The column CLUSTER_WAIT_TIME in V$SQLAREA represents the wait time incurred by individual SQL statements for global cache events and will identify the SQL which may need to be tuned.


Analyzing Response Times Based on Wait Events


Most global cache wait events that show a high total time as reported in the AWR and Statspack reports or in the dynamic performance views are normal and may present themselves as the top database time consumers without actually indicating a problem. This section describes the most important and frequent wait events that you should be aware of when interpreting performance data.
If user response times increases and a high proportion of time waited is for global cache (gc), then the cause should be determined.
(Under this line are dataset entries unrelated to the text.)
* unsupported 6-cation-layer Hf0.5Zr0.5O2 (100) slab cleaved from the monoclinic P21/c phase, alternating planes of hafnium and zirconium, subjected to a biaxial strain of -1.5%, pristine surfaces: HSE06 on r2SCAN+rVV10 geometries (remark: not checked against measurements; the k-mesh can miss a band edge) average bulk-based EA of the two surfaces 3.02 eV
* vacuum-separated ZrO2 (111) slab containing 4 cation planes and constructed from the nonpolar orthorhombic structure (space group Pbcn), pristine surface, indexed using lattice parameters 5.0, 5.6 and 5.2 Å: r2SCAN+rVV10 (remark: not checked against measurements; the Pbcn crystal isn't quite a minimum; it may have no barrier to the lower form; only metastable; the k-mesh can miss a band edge) average bulk-based EA of the two surfaces 2.44 eV
* unsupported 6-cation-layer HfO2 (010) slab cleaved from the monoclinic P21/c phase, 2 N substituted for 3 O, 1× per 26 Å² surface cell on each side: one-shot HSE06 on r2SCAN+rVV10 orbitals and geometries (remark: not checked against measurements; the k-mesh can miss a band edge) average bulk-based EA of the two surfaces 3.25 eV
* free-standing slab model of the anatase (I41/amd) TiO2 (112) surface containing 6 cation layers, H2O adsorbed on both faces, 1 per 29 Å² on each: HSE06 on r2SCAN+rVV10 geometries (remark: not checked against measurements; sensitive to the arrangement of H; the k-mesh can miss a band edge) average bulk-based EA of the two surfaces 4.42 eV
Computed values

triclinic Al3BNAs3 in P1, no. 1
functional: PET-OMat-S (machine-learned potential)
V/N: 17.6 Å^3/atom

Most reports include a breakdown of events sorted by percentage of the total time.
It is useful to start with an ADDM report, which would analyze the routinely collected performance statistics with respect to their impact and point to the objects and SQL contributing most to the time waited, and then move on to the more detailed reports produced by AWR and Statspack.
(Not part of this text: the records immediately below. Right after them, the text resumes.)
Simulation summary

[a collision-limit estimate on ωB97M(2)//PBE0-D3(BJ)] gas-phase reaction Fe(C2Me2)(CO)4 → Fe(CO)4 + butyne, C2Me2: 2-butyne, butyne: 2-butyne (remark: not checked against measurements; far from the other functionals; a ground state's spin is unsure): log10 of the upper-bound first-order rate constant (s⁻¹) in the high-pressure limit at 200 °C = -2.4, log10 of the upper-bound first-order rate constant (s⁻¹) in the high-pressure limit at 300 °C = 1.5, log10 of the upper-bound first-order rate constant (s⁻¹) in the high-pressure limit at 400 °C = 4.2
[a collision-limit estimate on ωB97M-V//PBE0-D3(BJ)] the gas-phase reaction [ZnCl(OtBu)]2 → 2 ZnCl(OtBu) (remark: not checked against measurements): log10 of the upper-bound first-order rate constant (s⁻¹) in the high-pressure limit at 200 °C = -2.8, log10 of the upper-bound first-order rate constant (s⁻¹) in the high-pressure limit at 300 °C = 1.1, log10 of the upper-bound first-order rate constant (s⁻¹) in the high-pressure limit at 400 °C = 3.8
[a collision-limit estimate on r2SCAN-D4//PBE0-D3(BJ)] the gas-phase reaction SbF3 → SbF2 + F (remark: not checked against measurements): log10 of the upper-bound first-order rate constant (s⁻¹) in the high-pressure limit at 200 °C = -36.4, log10 of the upper-bound first-order rate constant (s⁻¹) in the high-pressure limit at 300 °C = -27.0, log10 of the upper-bound first-order rate constant (s⁻¹) in the high-pressure limit at 400 °C = -20.4
[a collision-limit estimate on PBE0-D3(BJ)] gas-phase reaction OsO2 → OsO + O (remark: not checked against measurements; spin-orbit coupling is treated only roughly; a ground state's spin is unsure): log10 of the upper-bound first-order rate constant (s⁻¹) in the high-pressure limit at 200 °C = -50.1, log10 of the upper-bound first-order rate constant (s⁻¹) in the high-pressure limit at 300 °C = -38.5, log10 of the upper-bound first-order rate constant (s⁻¹) in the high-pressure limit at 400 °C = -30.4
[a collision-limit estimate on PBE0-D3(BJ)] gas-phase reaction GeMe3F → GeMe3 + F (remark: not checked against measurements): log10 of the upper-bound first-order rate constant (s⁻¹) in the high-pressure limit at 200 °C = -42.8, log10 of the upper-bound first-order rate constant (s⁻¹) in the high-pressure limit at 300 °C = -32.3, log10 of the upper-bound first-order rate constant (s⁻¹) in the high-pressure limit at 400 °C = -24.9
[a collision-limit estimate on ωB97M-V//PBE0-D3(BJ)] gas-phase reaction PH → P + H (remark: not checked against measurements): log10 of the upper-bound first-order rate constant (s⁻¹) in the high-pressure limit at 200 °C = -18.8, log10 of the upper-bound first-order rate constant (s⁻¹) in the high-pressure limit at 300 °C = -12.9, log10 of the upper-bound first-order rate constant (s⁻¹) in the high-pressure limit at 400 °C = -8.8
[a collision-limit estimate on ωB97M(2)//PBE0-D3(BJ)] gas-phase reaction SiH3(iPr) → SiH3 + iPr (remark: not checked against measurements): log10 of the upper-bound first-order rate constant (s⁻¹) in the high-pressure limit at 200 °C = -19.0, log10 of the upper-bound first-order rate constant (s⁻¹) in the high-pressure limit at 300 °C = -12.4, log10 of the upper-bound first-order rate constant (s⁻¹) in the high-pressure limit at 400 °C = -7.8
[a collision-limit estimate on PBE0-D3(BJ)] the gas-phase reaction Ga(tfac)3 → Ga(tfac)2 + tfac, tfac: trifluoroacetylacetonato (remark: not checked against measurements): log10 of the upper-bound first-order rate constant (s⁻¹) in the high-pressure limit at 200 °C = -20.1, log10 of the upper-bound first-order rate constant (s⁻¹) in the high-pressure limit at 300 °C = -12.8, log10 of the upper-bound first-order rate constant (s⁻¹) in the high-pressure limit at 400 °C = -7.7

First-principles data

r2SCAN+rVV10 predicts that trivanadium heptoxide (space group No. 15) has a volume of 9.9 A^3/atom.
r²SCAN predicts that RbZr4O2N3 (space group No. 164) has a volume of 13.3 A^3/atom.
r2SCANh gives CaRuAl2 (space group No. 63) a volume of 19.9 A^3/atom.
r²SCAN gives Li6InN3 (space group No. 176) a volume of 11.4 A^3/atom.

Simulation summary

permingeatite (Cu₃SbSe₄), (110) biaxial strain, ε = -0.75%
functional: GGA-PBEsol
atomic volume: 22 Å3/atom
experimental value: unstrained Cu3SbSe4 (I-42m): volume = 22.59 Å³/atom (diffraction)

Hg1 Mn1 Zn3 Zr1 (space group R3m)
functional: AM05
DOS within ~0.2 eV of EF: 0.470 states/eV per atom
spin polarization near the Fermi level: -34.31 %
largest on-site spin moment: 2.433 μB

Ge7C (space group Pmm2)
functional: GGA-PBEsol
atomic volume: 20 Å3/atom

ordered Cs₀.₅Li₀.₅O (space group C2/c)
functional: GGA-PBEsol
orientationally averaged effective hole mass (harmonic average): 2.135 m_0

Al1 C4 Li1 N4 (space group P4̄3m)
functional: PET-OMAD-S+D3(BJ) (machine-learned potential)
E_form: 0.1 eV per atom

Be1 N4 Sc2 Si1 (space group I4̄2m)
functional: PET-OMat-S (machine-learned potential)
c44: 35.72 GPa
polycrystalline Poisson's ratio ν (Hill average): 0.384
vL (polycrystal): 7.840 km s⁻¹
speed of sound (shear waves, polycrystal): 3.409 km s⁻¹
Debye temperature from elastic wave velocities: 507.4 K

Ag3 Al1 Ga2 S5 Se1 (space group P1)
functional: HSE
calculated energy band gap: 2.4 eV

Mg3 O6 Sc2 (space group R3m)
functional: HSE
incompressibility: 145 GPa

Al3 Cu1 (space group P6₃/mmc), lattice fixed to that of RhAl₃
functional: GGA-PBEsol
reflectance (589 nm): 87.84 %
refractive index at a wavelength of 589 nm: 1.296
Im(ñ) at 589 nm: 6.113
refractive index at a wavelength of 193 nm: 0.475
Im(ñ) at 193 nm: 2.121

C2 Mg1 N4 Sn1 (space group R3̄m)
functional: PET-OMat-S (machine-learned potential)
incompressibility: 70 GPa

Al5 As3 Se3 (space group Pmm2), at 0.5 gigapascals
functional: GGA-PBEsol
atomic volume: 24 Å3/atom

Al4 Cu1 Ir2 (space group R3̄m)
functional: SCAN
DOS within ~0.2 eV of EF: 0.261 states/eV per atom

The most important wait events for RAC include various categories, such as:
Block-oriented
gc current block 2-way
gc current block 3-way
gc cr block 2-way
gc cr block 3-way
Message-oriented
gc current grant 2-way
gc cr grant 2-way
Contention-oriented
gc current block busy
gc cr block busy
gc current buffer busy
Load-oriented
gc current block congested
gc cr block congested
The block-oriented wait event statistics indicate that a block was received as either the result of a 2-way or a 3-way message, that is, the block was sent from either the resource master requiring 1 message and 1 transfer, or was forwarded to a third node from which it was sent, requiring 2 messages and 1 block transfer.
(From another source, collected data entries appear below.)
First-principles data

Within WC, NiSnGe [F-43m] is found to have a density of states within about 0.2 eV of the Fermi level of 0.388 states/eV per atom and a mean Fermi velocity of 8.022 10⁵ m/s.

Within r²SCANh, ordered Cs₀.₅Na₀.₅YSe₂ [P6̄m2] is found to have a volume of 29 Å³/atom.

CaScPt₂Ga₂ [P3̄m1] (constrained to the SrScPt₂Ga₂ lattice) was studied in SCAN+rVV10, where its calculated band gap equals 0.0 eV.

Ti₃N₂O₃ [Cmcm] was studied in r²SCAN, where its energy of formation equals -2.6 eV/atom.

Calculated properties

Calculations on Al3B3As4Sb2 [P3m1] with SevenNet-l3i5+D3(BJ) (machine-learned potential) yield a formation energy of 0.1 eV/atom.
With PBEsol, we obtain for Al2In4N3P3 [C222] a formation energy of -0.2 eV/atom.
Calculations on Ta3AsP2 [Fdd2] with r2SCAN+SOC yield a formation energy of -0.9 eV/atom.
With PET-MAD-S 1.6 (machine-learned potential), we obtain for MoNb2Hf [Immm] a formation energy of -0.1 eV/atom.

Calculated properties

Formula & Space group & System & Functional & Hole eff. mass (directional harmonic avg.) [m₀] \\
\hline
hexagonal PbMgSSe & No. 187 & cell parameters taken from PbCdSSe & PBE+D3(BJ) & 0.578 \\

Within isotropic Eliashberg theory in r2SCAN, Ti2V2C3 [Cmmm] is found to have a T_c obtained from the isotropic Eliashberg equations with the r²SCAN functional of 0.0 K.

Within isotropic Eliashberg theory in r2SCAN, AgPt₂Ba₂ [Immm] is found to have a T_c obtained from the isotropic Eliashberg equations with the r²SCAN functional of 0.0 K.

These events are usually the most frequent in the absence of block contention and the length of the wait is determined by the time it takes on the physical network, the time to process the request in the serving instances and the time it takes for the requesting process to wake up after the block arrives.
The average wait time and the total wait time should be considered when being alerted to performance issues where these particular waits have a high impact. Usually, either interconnect or load issues or SQL execution against a large shared working set can be found to be the root cause.
The message-oriented wait event statistics indicate that no block was received because it was not cached in any instance. Instead a global grant was given, allowing the requesting instance to read the block from disk or modify it.


If the time consumed by these events is high, then it may be assumed that the frequently executed SQL causes a lot of disk I/O (in the event of the cr grant) or that the workload inserts a lot of data and needs to find and format new blocks frequently (in the event of the current grant).
The contention-oriented wait event statistics indicate that a block was received which was pinned by a session on another node, was deferred because a change had not yet been flushed to disk or because of high concurrency, and therefore could not be shipped immediately. A buffer may also be busy locally when a session has already initiated a cache fusion operation and is waiting for its completion when another session on the same node is trying to read or modify the same data. High service times for blocks exchanged in the global cache may exacerbate the contention, which can be caused by frequent concurrent read and write accesses to the same data.
The load-oriented wait events indicate that a delay in processing has occurred in the GCS, which is usually caused by high load, CPU saturation and would have to be solved by additional CPUs, load-balancing, offloading processing to different times or a new cluster node.For the events mentioned, the wait time encompasses the entire round trip from the time a session starts to wait after initiating a block request until the block arrives.